[Nouveau] Tesla shader ISA question

Wed Apr 9 12:41:30 PDT 2014

On Wed, Apr 9, 2014 at 3:30 PM, Andy Ritger <aritger at nvidia.com> wrote:
> Hi Ilia, sorry for the slow response.
>
> This isn't my area of expertise, but as I understand it:
>
> * You've correctly decoded both instructions:
>    * The first is a float32-to-float32 conversion, applying ceil()
>    * The second is a float32-to-signed-int32 conversion, rounding to
>      the nearest even integer
>
> * For the {float,int}-to-{float,int} operations, bit 48 indicates
>  whether the input is signed (1==signed), but that bit is ignored when
>  the source format is float (always signed). That should apply across
>  the entire Tesla architecture.
>
> Where did the Tesla shader come from that you were decoding? I assume
> it was produced by the NVIDIA proprietary driver?
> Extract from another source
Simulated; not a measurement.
{"formula": "Y3PdGa3Ge2", "space_group": "P-62m", "property": "Bader charges", "method": {"name": "r²SCAN, with Bader's analysis of the density", "program": "our DFT code", "known_error": "In our tests on over 100 crystals, our DFT code's and VASP's mean charges of an element differed by 0.01 e in the median, and by about 0.3 e at most, in perchlorates, where our DFT code's match a calculation with all the electrons."}, "notes": ["A Bader charge is not an oxidation state: in a salt it's usually smaller, and in an alloy it also counts how the atoms share the space.", "Our own script averages the atoms' charges, and gives any maximum of the density on a bond between two like atoms of a non-metal or metalloid to those atoms.", "Electrons between the atoms, as in an electride, count as an atom's unless the density has a maximum there."], "structure": {"cell": {"a": 6.988, "c": 4.226}, "sites": [["Y", "3f", 0.4119, 0, 0], ["Pd", "1a", 0, 0, 0], ["Ga", "3g", 0.7656, 0, 0.5], ["Ge", "2d", "1/3", "2/3", 0.5]], "relaxed_in": "r²SCAN", "starting_structure": "a calculated one from the Alexandria database"}, "values": {"mean_charges_e": {"Y": 1.61, "Pd": -1.2, "Ga": -0.2, "Ge": -1.51}, "mean_basin_volumes_Å3": {"Y": 15.9, "Pd": 21.8, "Ga": 18.9, "Ge": 26.2}}, "ground_state": {"method": "r²SCAN", "program": "our DFT code", "energy_above_hull_meV_per_atom": 18, "magnetic_order": "none"}, "run_times": {"this_property": ["Our DFT code, r²SCAN single point with Bader charges (9 atoms, 588 k-points): 26 s on 4 vCPUs (AMD EPYC)."]}}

Yes, it came from looking at how the ARB_texture_cube_map_array stuff
was implemented for GT21x (it has that texprep instruction that munges
the tex args). When comparing to the nouveau-generated code, I noticed
that we limit the array index to 511 "manually", whereas the NVIDIA
proprietary driver did not. But it was setting that unknown bit. I was
hoping that the unknown bit was some "limit to 512" magic. Perhaps we
can just get rid of the clamping, I'm sure that the spec would frown
on trying to access out-of-bounds layers...

>
> If I had to guess, I'd speculate that the shader compiler in the NVIDIA
> proprietary driver used an uninitialized variable, and then overwrote the
> bits that mattered for the opcode it was producing, leaving uninitialized
> data in the unused bits.

Makes sense, thanks so much for looking into it!

>
> I hope that helps,
> - Andy Ritger
>
>
> On Thu, Feb 27, 2014 at 11:37:40PM -0800, Ilia Mirkin wrote:
>> Hello,
>>
>> I've recently run into an unknown bit in Tesla shaders, and was hoping
>> you could shed some light on it. I believe they're related to clamping
>> of some sort. Here are 2 examples (from diff shaders):
>>
>> a0000401 cc054780     cvt rpi f32 $r0 f32 $r2 [unknown: 00000000 00010000]
>> a000060d 8c014780     cvt rni s32 $r3 f32 $r3 [unknown: 00000000 00010000]
>>
>> [This is intel-style syntax, cvt = convert/move, rni/rpi = rounding
>> mode stuff, hope that clears up the syntax...]
>>
>> The destination register tends to go to a texture-related instruction
>> input, in some cases the layer (which is why I suspect clamping). Both
>> of these were seen on shaders compiled for GT215+ chips. What effect
>> does turning it on have exactly? Also, is this bit available on
>> earlier chips (if so, how early)?
>>
>> Thanks,
>>
>>   -ilia